Todd is big on squats. His go-to training move is the reverse squat. I must have done a couple hundred of those over three workouts that reduced me to a panting, sweaty mess. If you’d like to try this, squat and put your finger tips on the floor between your feet. Keep them on the floor as you straighten your legs and lift your rear end as high as possible. Do that 20 times and you’ll feel a burn in your hamstrings that will remind you how little you use those muscles in everyday life.

Todd says he has been “obsessed” with jumping since he was a child. “Short man syndrome,” he told me during our first workout in the Dynamic Fitness gym in Frederick, Md., where he is a physical trainer. (He also works at another facility in Silver Spring, Md.) As a kid, Todd bought every junk science and snake-oil program that promised to improve his leaping ability, but he didn’t have his epiphany until, by chance, he happened to see video of an Eastern Bloc weightlifter jumping for joy after a successful lift.

The guy must have weighed 300 pounds, Todd recalls, and was probably 40 inches in the air.
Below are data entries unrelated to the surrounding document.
Nb2BeSi (P21/m); DFT (r2SCAN); K0 195 GPa
monoclinic Ba2Ti6O13 (C2/m); r2SCAN+U; K0 137 GPa
rhombohedral LuCuO2 (R-3m); r2SCAN+rVV10; K0 140 GPa
cubic W31Sn (Fm-3m); DFT (r2SCAN); K0 313 GPa
Ca2Ag2Hg (C2/m); DFT (PBEsol); K0 50 GPa
monoclinic HfTi5N6 (C2/m); DFT (r2SCAN); K0 287 GPa
corundum-type dirhodium trioxide, treated as non-magnetic; DFT (r2SCAN); K0 251 GPa
monoclinic Ac(CN2)Cl (P2_1/m); r2SCAN+rVV10; K0 79 GPa
monoclinic Mg6Se5S (C2/m); r2SCAN+rVV10; K0 70 GPa
orthorhombic Y2Pd5Ga5 (Pmmm); DFT (r2SCAN); K0 125 GPa
monoclinic KBiP2S6 (P2_1); DFT (r2SCAN); K0 16 GPa
alpha-PbO2-type magnesium difluoride; DFT (r2SCAN); K0 102 GPa [measured: bulk modulus 69 GPa (α-PbO2 type)]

That’s when he realized what it was going to take to get way up. He began reading everything he could about jumping workouts and eventually cobbled together his own program.
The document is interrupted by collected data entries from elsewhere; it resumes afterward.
First-principles data

Task: estimate the Tersoff (force field) result for ordered Ge0.125Si0.875 (space group R3m, #160) ((0001) in-plane biaxial strain of -2%).
Answer: mean atomic volume 19.7 A^3/atom

Q: What does DFT-PBE give for Al2Sc2YN5 (space group R3m, #160)?
A: The conduction-band effective mass is 0.33 m_e.

Q: What does GFN1-xTB (tight binding) give for NiCo2Si6 (space group P-3m1, #164) ((0001) in-plane biaxial strain of -2.4%)?
A: The mean atomic volume is 13.7 A^3/atom.

Q: What does DFT-PBEsol give for WNb3O8 (space group Immm, #71) (uniaxial strain ∥ [010]: -1.5%)?
A: The mean atomic volume is 11.4 A^3/atom.

Task: estimate the DFT-PBEsol result for PdTiCu2 (space group P4/mmm, #123).
Answer: DOS within ~0.2 eV of E_F 1.455 states/eV per atom, avg. Fermi velocity v_F 1.840 10⁵ m/s, near-E_F spin polarization 24.49 % and highest spin moment of any atom 0.523 Bohr magnetons

Task: estimate the DFT-PBEsol result for W3ZrSi4 (space group Pmm2, #25).
Answer: DOS within ~0.2 eV of E_F 0.428 states/eV per atom

Q: What does DFT-PBEsol give for ordered Si0.5Ge0.5 (space group Pm, #6) (-3% strain along [001], no Poisson relaxation)?
A: The strain energy is 10.19 meV atom⁻¹ and the uniaxial stress (tension positive) is -5.112 GPa.

Q: What does MACE-MPA-0 (machine-learned potential) give for HfSi5C3Ge3 (space group P3m1)?
A: The E_f is 0.07 eV per atom.

Task: estimate the DFT-r2SCAN result for In2ZnSe4 (space group I-4, #82) ((001) in-plane biaxial strain of +2.25%).
Answer: mean atomic volume 28.0 A^3/atom
In experiments on unstrained In2ZnSe4 (I-4), the volume is 26.60 Å³/atom (diffraction).

Q: What does DFT (LDA) give for PdIrGeSi (space group Pm, #6) ((100) in-plane biaxial strain of -1.2%)?
A: The mean atomic volume is 14.5 A^3/atom.

Task: estimate the MACE-MPA-0 (machine-learned potential) result for Sn2YKO6 (space group Amm2, #38) (under an applied pressure of 2.5 GPa).
Answer: mean atomic volume 13.4 A^3/atom

Task: estimate the DFT-PBE result for As2Pb2O7 (space group Fd-3m) (remark: doubtful).
Answer: DOS within ~0.4 eV of E_F 0.316 states/eV per atom

Task: estimate the DFT-HSE06 result for InS (space group P6_3/mmc, #194).
Answer: calculated direct gap E_g,dir 1.667 eV
Experimentally, InS (β, orthorhombic) has a smallest direct gap of 2.58 eV.

Task: estimate the HSE06@PBE result for ordered Ga0.75Al0.25Sb (space group Pmm2, #25) (remark: doubtful: the step to a band edge, which was taken from another method's bands, may not hold here).
Answer: calculated band gap 0.91 eV

Task: estimate the rigid-ion Morse (force field) result for NiO (space group R-3m, #166) (uniaxial strain ∥ [11-20]: +1%).
Answer: strain energy 0.815 meV atom⁻¹ and uniaxial stress (tension positive) 2.819 GPa

Task: estimate the DFT (LDA) result for ordered W0.5Mo0.5S1.5Te0.5 (space group P3m1, #156) (+1.5% shear deformation between [1-100] and [0001]).
Answer: direction-averaged hole mass m_h (harmonic mean) 0.825 m_e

Todd says he first dunked at 13, when he was 5-foot-2. He played high school ball and starred at Division III Muskingum College in Ohio. Then he became a physical trainer, with a specialty in jumping.

Todd told me that, with only a little variation, he would have put me through similar training if I had told him my goal was to become a better football player, baseball player or golfer.

“We create explosion, endurance and quickness,” he says, “which is deadly in any sport.”